Problem description: List every full date that appears in the TORQUE notes, in the order in which they occur.

Extract:
*** Begin section ***
Created at: 2014-01-27

Modified at: 2014-11-06

TORQUE notes

TORQUE is a resource manager to provide to processes, a organized way to access a system's resource. In conjunction with Maui, which is a scheduler for the queues, it are the main tools installed in a HPC system. This page will show you basics about TORQUE installation and configuration.

TORQUE

Maui

There are some proprietary alternatives like PBS Professional, that joins both a resource manager and a scheduler and Moab from Adaptive Computing, which is another HPC suite. Those are not covered here.

PBS Professional

Moab

Adaptive Computing

Overview

(2014-02-21)

You can get an overview of TORQUE in the TORQUE architecture page of the TORQUE Administration Guide, but in summary it is as follows:

TORQUE architecture

TORQUE Administration Guide

For a successful TORQUE installation, four daemons should be running:

trqauthd: The daemon that clients connect to (using TORQUE commands like qsub, qdel, qstat, etc. It then authorizes connections to pbs_server. See more information on the "Configuring trqauthd for client commands" linked below. It opens a UNIX Domain Socket in /tmp/trqauthd-unix.
pbs_server: The daemon that gets in touch with pbs_mom (in nodes) to run new jobs. Default listen to port 15001.
*** End section ***
Material supplied:
*** Begin section ***
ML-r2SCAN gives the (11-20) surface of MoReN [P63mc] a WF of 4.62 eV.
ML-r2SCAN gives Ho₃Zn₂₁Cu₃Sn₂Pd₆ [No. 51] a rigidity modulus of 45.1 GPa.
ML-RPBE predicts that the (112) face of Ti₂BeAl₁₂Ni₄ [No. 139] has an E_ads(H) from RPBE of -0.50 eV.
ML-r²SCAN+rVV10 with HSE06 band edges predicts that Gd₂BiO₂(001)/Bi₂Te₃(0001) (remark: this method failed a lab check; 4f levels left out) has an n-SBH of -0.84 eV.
*** End section ***
*** Begin section ***
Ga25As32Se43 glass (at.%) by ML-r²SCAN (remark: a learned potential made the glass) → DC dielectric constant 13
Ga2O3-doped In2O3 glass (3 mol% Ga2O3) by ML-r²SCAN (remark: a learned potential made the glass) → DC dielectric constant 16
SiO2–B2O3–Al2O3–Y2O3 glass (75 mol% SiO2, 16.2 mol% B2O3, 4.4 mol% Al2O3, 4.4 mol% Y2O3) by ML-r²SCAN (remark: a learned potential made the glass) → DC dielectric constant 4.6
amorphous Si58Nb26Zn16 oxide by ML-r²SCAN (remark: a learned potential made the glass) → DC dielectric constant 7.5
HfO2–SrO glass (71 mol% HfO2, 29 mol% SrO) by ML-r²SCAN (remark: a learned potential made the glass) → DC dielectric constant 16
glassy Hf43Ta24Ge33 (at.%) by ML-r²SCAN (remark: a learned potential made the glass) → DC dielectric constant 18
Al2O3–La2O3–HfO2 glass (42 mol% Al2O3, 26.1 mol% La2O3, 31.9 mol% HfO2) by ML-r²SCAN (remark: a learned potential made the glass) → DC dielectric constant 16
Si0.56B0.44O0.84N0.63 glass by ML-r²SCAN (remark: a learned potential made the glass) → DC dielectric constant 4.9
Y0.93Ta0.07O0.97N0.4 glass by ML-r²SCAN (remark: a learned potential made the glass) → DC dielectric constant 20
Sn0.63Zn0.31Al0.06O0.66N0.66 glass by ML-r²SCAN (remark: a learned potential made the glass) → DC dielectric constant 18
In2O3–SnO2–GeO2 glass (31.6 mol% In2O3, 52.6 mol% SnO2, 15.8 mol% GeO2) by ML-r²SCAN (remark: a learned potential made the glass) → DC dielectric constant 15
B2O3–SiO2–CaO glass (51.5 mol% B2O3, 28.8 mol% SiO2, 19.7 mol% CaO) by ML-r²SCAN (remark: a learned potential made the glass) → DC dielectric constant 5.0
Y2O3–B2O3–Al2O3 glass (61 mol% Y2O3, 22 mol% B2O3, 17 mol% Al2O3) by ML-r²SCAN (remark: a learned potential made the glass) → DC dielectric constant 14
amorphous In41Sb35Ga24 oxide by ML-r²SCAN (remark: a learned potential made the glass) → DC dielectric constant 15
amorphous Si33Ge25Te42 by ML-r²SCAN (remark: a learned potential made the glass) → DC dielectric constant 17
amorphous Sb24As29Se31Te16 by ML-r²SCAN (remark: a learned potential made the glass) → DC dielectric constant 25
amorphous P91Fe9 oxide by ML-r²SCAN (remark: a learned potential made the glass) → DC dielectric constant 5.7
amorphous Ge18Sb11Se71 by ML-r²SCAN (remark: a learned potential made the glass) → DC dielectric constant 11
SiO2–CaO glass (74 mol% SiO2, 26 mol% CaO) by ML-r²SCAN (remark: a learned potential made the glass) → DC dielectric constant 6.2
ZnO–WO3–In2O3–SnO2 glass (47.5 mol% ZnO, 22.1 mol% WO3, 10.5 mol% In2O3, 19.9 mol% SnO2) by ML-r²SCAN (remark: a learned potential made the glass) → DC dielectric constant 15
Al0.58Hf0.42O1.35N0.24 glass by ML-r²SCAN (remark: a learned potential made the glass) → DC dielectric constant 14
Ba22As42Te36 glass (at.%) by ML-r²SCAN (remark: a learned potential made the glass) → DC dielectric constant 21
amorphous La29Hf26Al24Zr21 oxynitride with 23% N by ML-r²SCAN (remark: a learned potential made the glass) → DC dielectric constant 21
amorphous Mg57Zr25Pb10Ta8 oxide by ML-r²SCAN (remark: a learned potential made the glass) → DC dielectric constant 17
*** End section ***
Answer space: The dates are 2014-01-27, 2014-11-06 and 2014-02-21.